The exemplary airbag assembly may also include at least one panel
attached to the airbag cushion that may be positioned over at least
a portion of the at least one opening. This may allow the at least
one panel to partially obstruct the at least one opening.
[0006] An exemplary vent assembly for an airbag assembly having an
airbag cushion may have at least one panel attachable to the airbag
cushion. The airbag cushion may be inflatable by a gas, and may
define at least one opening that has a first area. The at least one
opening may be configured to allow at least a portion of the gas to
exit the airbag cushion. The at least one panel may be positioned
over the at least one opening to partially obstruct the at least
one opening.
[0007] An exemplary method may include first providing at least one
first panel in the shape of an airbag cushion. The exemplary method
may then include cutting at least one opening in the at least one
first panel, the at least one opening having a first area. The
exemplary method may then include attaching at least one second
panel to the at least one first panel, the at least one panel being
positioned over at least a portion of the at least one opening to
partially obstruct it. The exemplary method may further include
forming the airbag cushion from the at least one first panel such
that it defines an interior chamber and is inflatable by a gas. The
at least one opening may be configured to allow at least a portion
of the gas to exit the airbag cushion.
BRIEF DESCRIPTION OF THE DRAWINGS
[0008] While the claims are not limited to a specific illustration,
an appreciation of the various aspects is best gained through a
discussion of various examples thereof. Referring now to the
drawings, exemplary illustrations are shown in detail. Although the
drawings represent the illustrations, the drawings are not
necessarily to scale and certain features may be exaggerated to
better illustrate and explain an innovative aspect of an example.
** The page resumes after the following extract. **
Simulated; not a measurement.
{"formula": "Sc5Ge2", "space_group": "C2/c", "property": "altermagnetism and spin splitting", "method": {"name": "r²SCAN", "program": "dft", "known_error": "Its classing of a given order agreed with a second analysis for all 137 antiferromagnets in our tests, so it is as sure as the calculated order and structure."}, "caution": "The crystal's structure or ground state is in some doubt; see the notes after the results.", "values": {"is_altermagnet": false, "largest_spin_moment_within_a_sphere_μB": 0.3}, "structure": {"cell": {"a": 14.504, "b": 5.775, "c": 7.338, "beta": 97.35}, "sites": [["Sc", "4e", 0, 0.1289, 0.25], ["Sc", "8f", 0.0932, 0.3725, 0.9226], ["Sc", "8f", 0.2238, 0.0782, 0.3211], ["Ge", "8f", 0.1041, 0.1845, 0.582]], "relaxed_in": "r²SCAN", "starting_structure": "a calculated one from the Alexandria database"}, "ground_state": {"method": "r²SCAN", "program": "dft", "energy_above_hull_meV_per_atom": 59, "magnetic_order": "antiferromagnetic", "kind_of_order_is_decided_in_this_method": false}, "notes_on_the_results": {"notes": ["In the calculated order, spins are parallel out to 3.30 Å, and opposed in all of the Sc2–Sc3 pairs at 3.36 Å and in none at 3.40 Å. An element's sites are numbered as they come in the structure. The real crystal's pattern can be another.", "It isn't an altermagnet, since a translation takes one spin's atoms to the other's, which makes the two spins' bands the same at every k-point. None of the orders that were searched is one.", "The remaining notes are on the crystal's structure and ground state.", "The magnetic order is undecided, since the lowest states are too close to rank with confidence. DFT often gives a metal weak moments that the real one lacks, so this one's may not be real.", "In its magnetic order, a distortion strains the crystal by up to 0.6% and shifts atoms by up to 0.05 Å, which is averaged out in the structure that is given."]}}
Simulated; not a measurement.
{"formula": "In2Ga6Al", "space_group": "Cmmm", "property": "optical response and colour of a metal", "method": {"name": "r²SCAN", "program": "dft", "known_error": "In our tests on 21 metals, its reflectance near 633 nm missed the measured one by 4 percentage points in the median, but by 19 to 28 in copper, TiN and AuAl₂, and in an earlier test by 38 in VN."}, "notes": ["The spectrum is that of independent particles, without local fields or spin–orbit coupling. The free electrons' damping isn't calculated, but taken as 0.1 eV. The transitions between bands are smeared by 0.1 eV, and their lifetimes, which would smooth peaks and dips, are left out.", "A reflectance is a flat surface's at normal incidence, and the colour is that of its mirror reflection in daylight. They and ε are means over polarisations. The film is free-standing and has that mean ε, and the sunlight is AM1.5G. The sphere is far smaller than the wavelength, and a value for a range is a mean over photon energy.", "The lowest plasmon is taken as the first energy at which ε₁ rises through zero with an ε₂ under 2, or under 5 if that zero is sharp. The strongest peak of energy loss can lie far higher. Over 8 eV ε₁ often grazes zero, so the plasmon can be many eV wide, and another zero could have counted. Its energy hasn't been tested against measurement."], "values": {"unscreened_plasma_energy_of_free_electrons_eV": 7.45, "least_unscreened_plasma_energy_over_polarisations_eV": 6.61, "polarisation_of_plasmon_and_onset": "along c", "lowest_plasmon_eV": 12.88, "interband_onset_eV": null, "reflectance_percent": {"450 nm": 85, "550 nm": 85, "633 nm": 84, "650 nm": 84}, "permittivity_at_633_nm": {"ε1": -41, "ε2": 30}, "interband_ε2": {"0.5 eV": 150, "0.75 eV": 100, "1 eV": 87, "1.25 eV": 76, "1.5 eV": 56, "2 eV": 28, "3 eV": 9.4, "5 eV": 1.8}, "plasmonic_quality_−ε1/ε2_at_633_nm": 1.3, "colour_CIELAB": {"L*": 94, "a*": 0, "b*": 0, "C*": 0}, "sunlight_absorbed_by_an_opaque_piece_percent": 16, "daylight_through_a_10_nm_film_percent": 10, "width_of_hyperbolic_range_eV": 0.0, "absorption_of_a_small_sphere_in_water_um2_per_um3": {"400 to 700 nm": 4.5, "700 to 1350 nm": 1.4}, "mean_interband_ε2_from_800_to_2500_nm": 88}, "structure": {"cell": {"a": 6.661, "b": 16.777, "c": 3.301}, "sites": [["In", "4i", 0, 0.2216, 0], ["Ga", "4g", 0.1863, 0, 0], ["Ga", "8q", 0.2039, 0.3635, 0.5], ["Al", "2c", 0.5, 0, 0.5]], "relaxed_in": "r²SCAN", "starting_structure": "a calculated one from the Alexandria database"}, "ground_state": {"method": "r²SCAN", "program": "dft", "energy_above_hull_meV_per_atom": 119, "magnetic_order": "none"}, "notes_on_the_results": {"notes": ["The free electrons' plasma energy is 7.45 eV (6.6 along a, 7.1 along b and 8.5 along c). The plasmon is given for light polarised along c, where the crystal conducts best. With the transitions between bands, the lowest plasmon lies at 12.88 eV, where that polarisation's ε₁ rises through zero and ε₂, with the free electrons' part, is 0.12.", "For light polarised along c, the ε₂ of the transitions between bands is already over 1 at 0.3 eV, the lowest energy that is looked at, so no onset is given. A clear window, in which it stays under 1 just above the plasmon, is looked for only where the plasmon lies under 5 eV.", "At 633 nm, depending on the polarisation, it reflects 79% along a, 86% along b and 88% along c, a contrast of 10 points by the unrounded values.", "The absorption of a small sphere of it in water has no strong, clear peak between 0.5 and 5 eV, but rises to 48 μm² per μm³ by 5 eV. The sphere's plasmon needs ε₁ near −3.5 and a small ε₂."]}, "run_times": {"this_property": ["r²SCAN single point with independent-particle optics (9 atoms, 320 k-points, 160-point k-mesh for the optics, 111 bands, k·p interpolation between the k-points): 97 s on 4 vCPUs (AMD EPYC)."]}}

Further, the exemplary illustrations described herein are not
intended to be exhaustive or otherwise limiting or restricted to
the precise form and configuration shown in the drawings and
disclosed in the following detailed description. Exemplary
illustrations are described in detail by referring to the drawings
as follows:
[0009] FIGS. 1A and 1B are side views of an exemplary vehicle
employing an exemplary airbag assembly in a partial low risk
deployment (PLRD) event and a non-PLRD event, respectfully;
[0010] FIGS. 2A and 2B are enlarged, partial perspective views of
an exemplary vent assembly of the exemplary airbag assembly of
FIGS. 1A and 1B in an assembled state and an unassembled state,
respectively;
[0011] FIGS. 3A, 3B, and 3C are plan views of different exemplary
panels of the exemplary vent assembly of FIGS. 2A and 2B; and
[0012] FIG. 4 is a flow diagram illustrating an exemplary process
of manufacturing the exemplary airbag assembly of FIGS. 1A and
1B.
DETAILED DESCRIPTION
[0013] FIGS. 1A and 1B illustrate an exemplary airbag assembly 10
in a partially deployed position and a fully deployed position,
respectively. The airbag assembly 10 may be implemented in a
passenger compartment 14 of a vehicle 12 in which an occupant 16
may sit. The occupant 16 may be the driver or a passenger.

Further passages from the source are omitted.